Fernando J. Grijalva and I have never met, but I hope we do someday. We’ve shared ideas, disagreed, and exchanged views, entirely online, usually in 140 characters or less. I consider him an intellectual companion, a “co-learner,” to use the word Fernando likes to use. Yesterday we shared an error.
It started when Fernando posted this quotation, attributed to Kant:
“A man of knowledge lives by acting, not by thinking about acting.” I. Kant #PDSA #pragmatism
— Fernando J. Grijalva (@demingSoS) April 5, 2013
I was intrigued, and wondered what word Kant used here for “lives,” since that word (which, along with the nominative form “life,” never fails to intrigue me) seemed to be the crux of the thought. So I went searching, and in my haste I thought I found it in the Critique of Pure Reason.
Instead, it turns out, my quick scan of the Google search results misled me. This morning, when I tried to pick up the trail, my search led me not to the German text of Kant’s Critique, but to Carlos Castaneda’s A Separate Reality. Here is the passage in full. Don Juan is speaking:
‘I told you once that our lot as men is to learn, for good or bad,’ he said. ‘I have learned to see and I tell you that nothing really matters; now it is your turn; perhaps someday you will see and you will know then whether things matter or not. For me nothing matters, but for you perhaps everything will. You should know by now that a man of knowledge lives by acting, not by thinking about acting, nor by thinking about what he will think when he has finished acting. A man of knowledge chooses a path with heart and follows it; and then he looks and rejoices and laughs; and then he sees and knows.
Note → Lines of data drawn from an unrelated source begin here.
Relaxed structures: KAgBr3

In KAgBr3, every Ag atom was replaced by Li, Na, Ga or Hg. Each began in the structure of KAgBr3, and the atoms and the lattice relaxed within its symmetry.

KAgBr3 (R3c), unstable to distortion according to a learned potential, relaxed in PBE (VASP):
{"group": "R3c", "cell": {"a": 7.679, "c": 18.263}, "sites": [["Ag", "6a", 0, 0, 0.0056], ["Br", "18b", 0.1122, 0.3334, 0.0889], ["K", "6a", 0, 0, 0.2562]]}

KLiBr3 (R3c), held on the lattice of KAgBr3, relaxed in PBE (VASP):
{"group": "R3c", "cell": {"a": 7.679, "c": 18.263}, "sites": [["Br", "18b", 0, 0.481, 0.7558], ["K", "6a", 0, 0, 0.2555], ["Li", "6a", 0, 0, 0.0058]]}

He knows that his life will be over altogether too soon; he knows that he, as well as everybody else, is not going anywhere; he knows, because he sees, that nothing is more important than anything else. In other words, a man of knowledge has no honor, no dignity, no family, no name, no country, but only life to be lived, and under these circumstances his only tie to his fellow men is his controlled folly. Thus a man of knowledge endeavors, and sweats, and puffs, and if one looks at him he is just like any ordinary man, except that the folly of his life is under control. Nothing being more important than anything else, a man of knowledge chooses any act, and acts it out as if it matters to him. His controlled folly makes him say that what he does matters and makes him act as if it did, and yet he knows that it doesn’t; so when he fulfills his acts he retreats in peace, and whether his acts were good or bad, or worked or didn’t, is in no way part of his concern.’ (emphasis mine)
Reading this again after all these years – as a teenager I devoured Castaneda’s books, but as an adult I’ve never gone back to them – I am surprised and impressed by the power of Castenada’s writing; at the same time it’s hard to believe anyone ever mistook this stuff for anthropology.
While I wouldn’t put it past the writer who made Don Juan out of whole cloth to have channeled or lifted something from Kant, here he sounds more like he is channeling some mix of Erasmus and Nietzsche.
Quoted out of context, the line about the man of knowledge sounds like serious philosophy, but turns out to be pseudo-anthropological fantasy (which may, in turn, have something philosophically serious to offer). In context, it’s not quite the lesson in pragmatism Fernando thought it was. So, for now, unless someone can find the sentence in Kant, Castaneda should get all the credit.